== Exercise goal ==
Use the code review thread on sctools to answer these questions, one line for each.
(a) Which messages were converted to f-style throughout the repo?
(b) What return type does the changed signature of "load" have?
(c) What is named as the main speed bottleneck in the test?

== Excerpted passage ==
*** Block opens ***
I'm a fan of f-style strings everywhere (although the repository has not yet been converted).

Agreed, and done.

While at it, I converted all exception messages to f-stye in the repo.

ambrosejcarr · 2018-06-28T03:07:19Z

src/sctools/count.py

        sp.save_npz(prefix + '.npz', self._matrix, compressed=True)
        np.save(prefix + '_row_index.npy', self._row_index)
        np.save(prefix + '_col_index.npy', self._col_index)

    @classmethod
-    def load(cls, prefix: str):
+    def load(cls, prefix: str) -> 'CountMatrix':


ambrosejcarr · 2018-06-28T13:49:12Z

src/sctools/test/test_count.py

+
+
+@pytest.mark.parametrize('query_sort_order', ['CB_UB_GE_n', 'n'])
+def test_count_matrix_from_bam(query_sort_order):


Looking at the tests, it looks like the same data is used for each test, but then sorted differently. Could you factor out the synthetic data generation into a pytest.fixture(scope='module') such that the data generation is only done once? This could speed up testing.

Nice suggestion, but let me pass on this one -- it's too much work for little gain. The main speed bottleneck in this test, by and large, is loading chr1 annotations. By the way, it is not uncommon for test suites to take hours to complete! (GATK takes about 1 hour).

Also, had we used a truncated (or synthetic) set of annotations, we would not have discovered the indexing bug caused by multiple entries per gene!

I believe pretty strongly in responsive unit testing -- it aids in a fast development cycle. Mocks and fixtures can help with this, and they are not difficult to work with once you get a hang of it. I would bet that @rexwangcc could definitely help with this.
*** Block closes ***
== Data provided ==
*** Block opens ***
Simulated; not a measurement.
{"formula": "Cu2HfTe3", "space_group": "C2/m", "property": "point defect", "of": {"defect": "Cr on Hf's site"}, "method": {"name": "r²SCAN supercell at one k-point, searched from several starting structures in PBEsol, corrected for its size, and set against HSE06's band edges", "program": "VASP 6.6.1, with our DFT code for the band edges and the permittivity, and pydefect 0.10.1 for the correction", "known_error": "Twenty-nine levels of Ti to Cu, nearly all in tetrahedral semiconductors, were 0.2 eV from measured ones on average, but both in gaps of over 3.5 eV were 0.8 too high; formation energies were 0.5 eV off for Schottky and Frenkel pairs, nearly all in halides, and a like calculation of neutral oxygen vacancies was 0.8 eV off."}, "notes": ["Charges from +2 to −4 were calculated, in a supercell of 48 atoms whose images lie 11.0 Å apart. There, at one mean-value k-point, away from Γ, VASP relaxed 40 defect structures with PBEsol, and then, with r²SCAN, the best at each charge that the defect held. A relaxation stops, often at its first step in the second functional, once it is predicted to gain under 4 meV more in the first or 8 meV in the second, and that gain is counted. One that runs out of steps may have up to 50 meV left. The size correction (after Kumagai and Oba) uses a static permittivity of 11 to 22 by axis, from our DFT code's perturbation theory with r²SCAN. That functional gives this crystal a direct gap of only 0.42 eV, so the permittivity is a rough one, from a coarse k-mesh that avoids the points of high symmetry.", "Where Cr has a partly filled d or f shell, its levels are less sure, since r²SCAN misplaces such a shell.", "Only the nearest neighbours are listed, so longer bonds may be left out.", "The remaining notes are on the crystal's structure and ground state.", "The ground state's two gaps alone don't show whether spin–orbit coupling has inverted the bands.", "r²SCAN puts Cu's and Ag's filled d levels too high, so such a compound's gap is typically 0.6 to 1.1 eV too narrow, and can close."], "caution": "Some of these results are doubtful; see the notes after them.", "values": {"host_band_gap_eV": 0.55, "stable_charges": [0, -1], "further_charges_may_be_stable": true, "transition_levels": [{"charges": "0/-1", "above_valence_band_eV": null, "below_conduction_band_eV": null}], "formation_energy_with_fermi_level_at_valence_band_top_eV": {"0": null, "-1": 0.63, "-2": 1.63}, "formation_energy_with_fermi_level_in_mid_gap_eV": 0.36, "growth_for_these_energies": {"favours_the_defect": "most", "chemical_potentials_from_elements_at_0_K_eV": {"Cr": -1.11, "Hf": -2.85}, "in_equilibrium_with": ["solid Cu₇Te₄ from OQMD", "solid CuTe from our own calculations", "solid CuCr₂Te₄ from the Materials Project"]}, "unpaired_electrons": {"-1": 3}}, "structure": {"cell": {"a": 20.421, "b": 4.079, "c": 7.314, "beta": 98.89}, "sites": [["Cu", "4i", 0.0487, 0, 0.1492], ["Cu", "4i", 0.2859, 0, 0.5752], ["Hf", "4i", 0.3535, 0, 0.9469], ["Te", "4i", 0.0807, 0, 0.8226], ["Te", "4i", 0.2496, 0, 0.2176], ["Te", "4i", 0.4152, 0, 0.6389]], "relaxed_in": "r²SCAN", "starting_structure": "a measured one from the Crystallography Open Database"}, "ground_state": {"method": "r²SCAN", "program": "our DFT code", "energy_above_hull_meV_per_atom": 0, "magnetic_order": "none"}, "notes_on_the_results": {"notes": ["Aligned by the mean electrostatic potential, HSE06's valence-band top lies 0.30 eV below r²SCAN's, and its conduction-band bottom 0.03 eV above r²SCAN's, whose gap is 0.21 eV with the supercell's settings. These values leave out spin–orbit coupling, which narrows the ground state's gap by 0.10 eV. Unless it is said below, a deep level stays put while those edges move, so its depth changes by that edge's shift.", "The level (0/−1) isn't given: a further hole may well be held like the one before it, but this method can't show how deeply. It isn't known whether the defect can turn positive.", "At a charge of −1, with three unpaired electrons and 87% of the atoms' spin on one Cr, it has 6 Te at 2.72 to 2.97 Å and 3 Cu at 2.85 to 3.29 Å, where Hf had 6 Te at 2.74 to 3.12 Å and 3 Cu at 2.85 to 3.01 Å.", "These further numbers aren't settled. By r²SCAN's own states, at +2, 0, −1, −2, −3 and −4, (0/−1) lies 0.15 eV inside the valence band. A carrier in a wide orbital is counted from its band edge there, and moves with it from r²SCAN to HSE06. The energy of so spread a hole depends on the cell. At its one k-point, the perfect crystal's highest filled level lies 0.38 eV below the valence-band top.", "These numbers aren't settled, and are only for information. With the Fermi level at the valence-band top, the formation energy came out at 0.61 eV or less at a charge of 0. A bound isn't a run's energy, but that of the next charge with a weakly bound carrier added.", "With the Fermi level at the valence-band top, the formation energy is 3.17 eV at a charge of +2, 3.06 eV at −3 and 6.76 eV at −4. By these runs those charges are never stable, and in a larger cell the defect may not keep them."]}, "run_times": {"this_property": ["Our DFT code, r²SCAN single point (12 atoms, 36 k-points): 8 s on 4 vCPUs (AMD EPYC 9R45).", "Our DFT code, HSE06 single point with band energies, 3 runs (12 atoms, 64 k-points): from 3.5 min (bands at 3 k-points) to 6.2 min (bands at 10 k-points) on 16 vCPUs (AMD EPYC), summing to 15 min.", "Our DFT code, HSE06 single point (12 atoms, 64 k-points): 3.0 min on 16 vCPUs (AMD EPYC).", "Our DFT code, r²SCAN single point with band energies (12 atoms, 80 k-points, bands at 4 k-points): 13 s on 4 vCPUs (Intel Xeon 6975P-C).", "Our DFT code, r²SCAN DFPT permittivity and Born charges with their ground state (12 atoms, 36 k-points): 3.2 min on 16 vCPUs (AMD EPYC).", "Our DFT code, r²SCAN DFPT Γ-point phonons with their ground state (12 atoms, 36 k-points): 29 min on 16 vCPUs (Intel Xeon).", "pydefect, finite-size charge corrections, 41 runs: 2 to 3 s each on 4 vCPUs (AMD EPYC), summing to 1.8 min.", "Its runs, timed or not, include those on the perfect crystal, and any on an element, but not those behind its hull of competing phases."]}}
*** Block closes ***
== Solution ==
(a) All exception messages were converted.
(b) The changed signature has the return type 'CountMatrix'.
(c) The main speed bottleneck is loading chr1 annotations.